Says a young operator at the plant, Francisco Javier Cuestas:

We’ve never seen these so-called representatives. They don’t know the first thing about us. Because we have nobody to speak for us, the company gets away with paying very low wages - less than a dollar and a half per hour - for what is very dangerous and difficult work.
Conditions are so bad that the entrance has become a revolving door. Says Pablo Reyes Medina Hernández, who also works at the plant:

It just doesn’t make any sense. The company invests heavily in training, but within weeks new recruits have already quit because the job is so bad. It’s not like Goodyear can’t afford to provide decent wages and conditions. It does elsewhere, so why not here?

After reading a newsapaper article about how independent unions at Audi, Bombardier, Bridgestone, General Tire, Nissan, Volkswagen have come together as part of an IndustriALL-driven initiative to protect workers' rights in the auto sector, the young workers decided it was time for change. When the company refused to listen, they stopped work to demand the right to genuine union representation.
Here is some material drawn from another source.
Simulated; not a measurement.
{"formula": "Mg3N2", "space_group": "Ia-3", "property": "point defect", "of": {"defect": "Al on Mg's site"}, "method": {"name": "r²SCAN supercell at one k-point, searched from several starting structures in PBEsol, corrected for its size, and set against HSE06's band edges", "program": "VASP 6.6.1, with our DFT code for the band edges and the permittivity, and pydefect 0.10.1 for the correction", "known_error": "Twenty donors' levels were 0.15 eV from measured ones on average, but the seven deeper than 0.1 eV were 0.4 off and the worst 1.4; formation energies were 0.5 eV off for Schottky and Frenkel pairs, nearly all in halides, and a like calculation of neutral oxygen vacancies was 0.8 eV off."}, "notes": ["Charges from +1 to −1 were calculated, in a supercell of 80 atoms whose images lie 9.9 Å apart. There, at one mean-value k-point, away from Γ, VASP relaxed eight defect structures with PBEsol, and then, with r²SCAN, the best at each charge that the defect held. A relaxation stops, often at its first step in the second functional, once it is predicted to gain under 4 meV more in the first or 8 meV in the second, and that gain is counted. One that runs out of steps may have up to 50 meV left. The size correction (after Kumagai and Oba) uses a static permittivity of 9.7.", "Aligned by the mean electrostatic potential, HSE06's valence-band top lies 0.60 eV below r²SCAN's, and its conduction-band bottom 0.06 eV below r²SCAN's, whose gap is 2.21 eV with the supercell's settings. Unless it is said below, a deep level stays put while those edges move, so its depth changes by that edge's shift.", "A DX centre isn't ruled out, since the search has missed that deep state of charge −1 in other such donors. Only the nearest neighbours are listed, so longer bonds may be left out. HSE06 often makes so wide a gap too narrow, by a few tenths of an eV or, in the widest, by over 2 eV, so levels may lie further from one edge or both than is given, and one just inside the true gap may be missed. The edges' error also passes into the formation energies of charged states, and of those with a shallow or localised carrier.", "The remaining notes are on the crystal's structure and ground state.", "The gap in r²SCAN is typically 20 to 30% too narrow, by our tests."], "values": {"host_band_gap_eV": 2.75, "stable_charges": [1, 0], "transition_levels": [{"charges": "+1/0", "above_valence_band_eV": 2.72, "below_conduction_band_eV": 0.03, "kind": "shallow donor"}], "formation_energy_with_fermi_level_at_valence_band_top_eV": {"+1": -1.94, "0": 0.78}, "formation_energy_with_fermi_level_in_mid_gap_eV": -0.57, "growth_for_these_energies": {"favours_the_defect": "most", "chemical_potentials_from_elements_at_0_K_eV": {"Al": -0.96, "Mg": 0.0}, "in_equilibrium_with": ["elemental Mg", "solid AlN from the Materials Project"]}}, "structure": {"cell": {"a": 9.932}, "sites": [["Mg", "48e", 0.0978, 0.139, 0.6323], ["N", "8a", 0, 0, 0], ["N", "24d", 0.2808, 0, 0.25]], "relaxed_in": "r²SCAN", "starting_structure": "a calculated one from the Materials Project"}, "ground_state": {"method": "r²SCAN", "program": "our DFT code", "energy_above_hull_meV_per_atom": 0, "magnetic_order": "none"}, "notes_on_the_results": {"notes": ["The level (+1/0) is shallow: no deeper state of its electron was found by a search that began in PBEsol, and a hydrogen-like model with a calculated band mass of 0.22 free-electron masses binds it by roughly 0.032 eV.", "At a charge of +1, it has 4 N at 1.93 to 1.99 Å, where Mg had 4 N at 2.08 to 2.17 Å.", "N₂ is taken as no richer than at 1000 K and 1 bar, and all else is at 0 K. With the Fermi level less than 1.94 eV above the valence-band top its energy is below zero, so it would form until it had pushed the Fermi level back."]}, "run_times": {"this_property": ["Our DFT code, r²SCAN single point (40 atoms, 3×3×3 k-mesh): 6 s on 4 vCPUs (Intel Xeon).", "Our DFT code, HSE06 single point with band energies (40 atoms, 3×3×3 k-mesh, bands at 1 k-point): 51 s on 16 vCPUs (AMD EPYC).", "Our DFT code, r²SCAN single point with band energies (40 atoms, 32 k-points, bands at 4 k-points): 11 s on 4 vCPUs (Intel Xeon).", "Our DFT code, r²SCAN DFPT Γ-point phonons, permittivity and Born charges with their ground state (40 atoms, 32 k-points, 32-point k-mesh for the density and further k-points of its own for the field's response): 98 s on 16 vCPUs (AMD EPYC).", "pydefect, finite-size charge corrections, 7 runs: 2 s each on 4 vCPUs, summing to 14 s.", "Its runs, timed or not, include those on the perfect crystal, and any on an element, but not those behind its hull of competing phases."]}}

A short distance away, at the Continental Tire plant, things are very different. Says Federico González, general secretary of the independent union at the plant, SNTGTM, an IndustriALL affiliate:

We do the same job, using the same technology. We have a democratic union that engages in negotiation, and as a result, we have much better wages and working conditions, as well as a stable and committed workforce. We all work for world class companies, and there is no reason they should earn so much less than we do. That’s why we’re supporting them in their struggle.

IndustriALL and some of its affiliates with members in Goodyear or its supply chain, including USW in the US and Canada and CNM-CUT in Brazil, as well as other independent unions in Mexico, have written to the company demanding that it respect the fundamental right of its workers to form the union of their own choosing and that it honour its pledge of non retaliation against the striking workers.